The Fed’s low interest rates effectively tax pension funds without representation, economist Carmen Reinhart contends.

Financial repression arrives not with a bang but with a whisper. “It is a very stealthy tax,” says economist Carmen Reinhart of the Peterson Institute for International Economics. Reinhart is the toast of economic circles these days for speaking out about the newest way Western governments are using financial repression to liquidate their debts, particularly after a financial crisis. They’re doing this on the backs of savers, including pension funds, according to economists. In practice, financial repression can lead to “the rape and plunder of pension funds,” Reinhart tells Institutional Investor. Financial repression consists of very low nominal interest rates combined with captive lending by large banks or pension funds to a government. The low, stable interest rate facilitates the servicing costs of large public debts. Sometimes modest inflation is added to the mix. This results in zero to negative real interest rates that reduce government debt. Hence, broadly defined, financial repression is a wealth transfer from savers to debtors using negative real interest rates — with the government as one of the key debtors. “Financial repression is manifesting itself right now,” says Reinhart, who works at the nonpartisan Washington-based research institute chaired by Pete Peterson, co-founder of Blackstone Group. Low interest rates are a fact of postcrash economic life, designed to kick-start greater borrowing. However, these rates tend to be combined with regulatory measures that give preferential treatment to holders of government debt. Reinhart outlined examples in her recent paper “Financial Repression Redux,” written with Peterson Institute colleagues Jacob Kirke­gaard and M. Belen Sbrancia. The authors assert that governments — in France, Ireland, Japan, Portugal, Spain and the U.S. — are taking steps to create captive markets for their debt. The subtle, perhaps unnoticed result is a new form of taxation: financial repression.

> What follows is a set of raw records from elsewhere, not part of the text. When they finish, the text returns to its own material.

First-principles data

Crystal & Space group & Case & Method & Remark & Result & experiment \\
\hline
Ba$_{2}$HfPbO$_{6}$ & P4/mmm, no. 123 & - & DFT (PBE) & doubtful: the gap is so narrow that the bands may be inverted & effective mass of electrons 0.16 m_e & - \\
byströmite (magnesium antimonate) & - & ε$_{biax}$ = +1.5% in the (001) plane & revPBE+D3(BJ) & - & calculated E$_{g}$ 1.05 eV & unstrained MgSb2O6 (P42/mnm): optical gap 4.05 eV (the middle of three measurements from 3.86 to 4.3 eV, at an unstated temperature) \\
8H-zinc sulphide & - & uniaxial strain ε = -0.75% along [0001] & DFT (PBE) & - & elastic strain energy 0.505 meV atom⁻¹; tension-positive uniaxial stress -0.862 GPa & - \\
PbCaZrHfO$_{6}$ & F$\bar{4}$3m, no. 216 & - & SevenNet-l3i5 (machine-learned potential) & - & formation energy from the elements -2.81 eV/atom & - \\
SrMgS$_{2}$ & R$\bar{3}$m, no. 166 & uniaxial strain ε = -1% along [11$\bar{2}$0] & LAK & - & elastic strain energy 0.613 meV atom⁻¹; tension-positive uniaxial stress -0.807 GPa & - \\
ScBiO$_{3}$ & R3c, no. 161 & - & DFT (PBEsol) & - & calculated smallest valence-to-conduction band gap at the same k-point 3.150 eV & - \\
Sr$_{2}$H$_{2}$ClBr & P4mm, no. 99 & uniaxial strain ε = +1.6% along [100] & HSE06@PBE & - & calculated E$_{g}$ 5.04 eV & - \\
CsCu$_{2}$Br$_{3}$ & Cmcm, no. 63 & - & HSE06 hybrid DFT & - & calculated smallest valence-to-conduction band gap at the same k-point 3.457 eV & optical gap 3.89 eV (powder, photoluminescence excitation peak at room temperature) \\
PbZnSe$_{2}$ & R$\bar{3}$m, no. 166 & under 1 GPa & MACE-MPA-0 (machine-learned potential) & - & average volume per atom 23.7 Å^3/atom & - \\
WReO$_{6}$ & P4/mbm, no. 127 & - & DFT (PBEsol) & - & cell parameter a 5.335 Å; c-axis length 7.582 Å; ρ 7.173 g cm⁻³; average nearest-neighbour interatomic distance 1.888 Å & - \\
Si$_{3}$CGe$_{2}$ & P3m1, no. 156 & under 2 GPa & DFT (PBEsol) & - & relative volume variation -2.065 % & - \\
SnSiO4 & Cmmm & +4.5% shear strain between [010] and [100] & DFT (PBE) & - & orientationally averaged effective hole mass (harmonic average) 1.676 m_e & - \\
ScLuO3 & P-3m1 & - & MACE-MPA-0 (machine-learned potential) & - & VRH shear modulus G 38.73 GPa; Hill-averaged Young's modulus 107.6 GPa; elastic modulus C$_{11}$ 271.2 GPa; elastic modulus C$_{12}$ 150.8 GPa; elastic modulus C$_{13}$ 113.0 GPa; elastic modulus C$_{33}$ 193.4 GPa & - \\
NiMn & Amm2 & - & DFT (PBEsol) & - & calculated E$_{g}$ 0.00 eV & NiMn (L1_0, P4/mmm): band gap 0 eV (a metal, no gap) \\
rock-salt ZrN & Fm-3m & - & DFT (PBE) & - & bulk modulus B$_{0}$ 250 GPa & bulk modulus 248 GPa \\
HfGeO$_{4}$ (hafnium germanate) & Pmn2$_{1}$, no. 31 & under 20 GPa & r2SCAN meta-GGA & - & average volume per atom 10.1 Å^3/atom & HfGeO4 (I41/a) at ambient pressure: volume 10.34 Å³/atom (diffraction) \\
Mg2SSe & P-4m2 & -1.6% uniaxial strain along [001] & DFT-LDA & - & elastic strain energy 0.468 meV atom⁻¹; tension-positive uniaxial stress -0.372 GPa & - \\
LiBr (lithium bromide) & P6$_{3}$/mmc, no. 194 & - & DFT (PBEsol) & - & ρ 3.653 g cm⁻³; average nearest-neighbour interatomic distance 2.703 Å; cell parameter a 3.792 Å; c-axis length 6.342 Å; closest interatomic contact involving lithium 2.703 Å & LiBr (rock-salt, Fm-3m): density 3.46 g/cm³ \\
Li$_{2}$FeP$_{2}$S$_{6}$ & P312, no. 149 & ε$_{biax}$ = +1.5% in the (0001) plane & r2SCAN+rVV10 & - & net spin moment 0.36 μB per atom & - \\
Tm$_{5}$Ni$_{6}$Cd$_{11}$ & Cmmm, no. 65 & - & DFT (PBE) & - & average volume per atom 20.0 Å^3/atom & - \\
Hf2TiMoC4 & C2/m & -1.5% uniaxial strain along [010], other dimensions held & DFT (PBEsol) & - & N(E) within ~0.2 eV of E$_{F}$ 0.340 states/eV per atom; elastic strain energy 4.661 meV atom⁻¹; tension-positive uniaxial stress -8.590 GPa & - \\
MnFe2Co & P3m1 & - & DFT (PBEsol) & - & net spin moment 0.33 μB per atom & - \\
wurtzite indium(III) arsenide & P6$_{3}$mc, no. 186 & +2.25% shear, axes [1$\bar{1}$00] and [11$\bar{2}$0] & PET-MAD-S 1.6 (machine-learned potential) & - & lowest optical phonon frequency at Γ (imaginary shown as negative) 47.16 cm⁻¹ & - \\
TaGe & I$\bar{4}$m2, no. 119 & - & PET-OMat-S (machine-learned potential) & - & average volume per atom 18.2 Å^3/atom & - \\
GeSi$_{7}$ & P$\bar{4}$m2, no. 115 & ε$_{biax}$ = -1% in the (001) plane & Tersoff (force field) & - & lowest optical phonon frequency at Γ (imaginary shown as negative) 135.5 cm⁻¹ & - \\
CdZnSSe & P3m1, no. 156 & ε$_{biax}$ = +0.75% in the (0001) plane & r2SCAN meta-GGA & - & lattice strain perpendicular to the (0001) planes -0.556 % & - \\
GeSiC$_{2}$ & P3m1, no. 156 & in the SnSiC$_{2}$ lattice & WC & - & calculated smallest valence-to-conduction band gap at the same k-point 2.666 eV & - \\
marcasite FeTe2 & Pnnm & - & DFT-LDA & - & average volume per atom 20.2 Å^3/atom & volume 21.44 Å³/atom (diffraction) \\
SiZr2TiO8 & I-4 & - & SevenNet-0 (machine-learned potential) & - & lowest optical phonon frequency at Γ (imaginary shown as negative) 126.9 cm⁻¹ & - \\
wurtzite cadmium telluride & P6$_{3}$mc, no. 186 & - & revPBE & without LO-TO splitting & highest-frequency Γ mode without LO–TO splitting 132 cm⁻¹ & CdTe (F-43m): highest zone-centre phonon 141 cm⁻¹ (Raman scattering) \\
hcp Zn & P63/mmc & -1% uniaxial strain along [0001] & TPSS & - & N(E) within ~0.2 eV of E$_{F}$ 0.197 states/eV per atom; ⟨v$_{F}$⟩ 14.58 10⁵ m/s & - \\
MgHgZn$_{2}$S$_{4}$ & P3m1, no. 156 & - & DFT (PBEsol) & - & orientationally averaged effective hole mass (harmonic average) 0.422 m_e & - \\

Interestingly, Reinhart does not denounce this new tax. “Financial repression is an expedient way of reducing debt,” she says. For banks as well as the government, debt overhang is a major economic problem. But every tax has costs, including distortionary effects. Because financial repression punishes savers, it’s unknown to what degree it inhibits savings. What is clear is that all the elements are in place for more financial repression in the U.S. In the wake of Dodd-Frank, public sentiment is moving against laissez-faire capitalism. Reinhart’s advice for pension funds facing this potential onslaught is simple: “I think awareness is the first step to being able to do something about it.”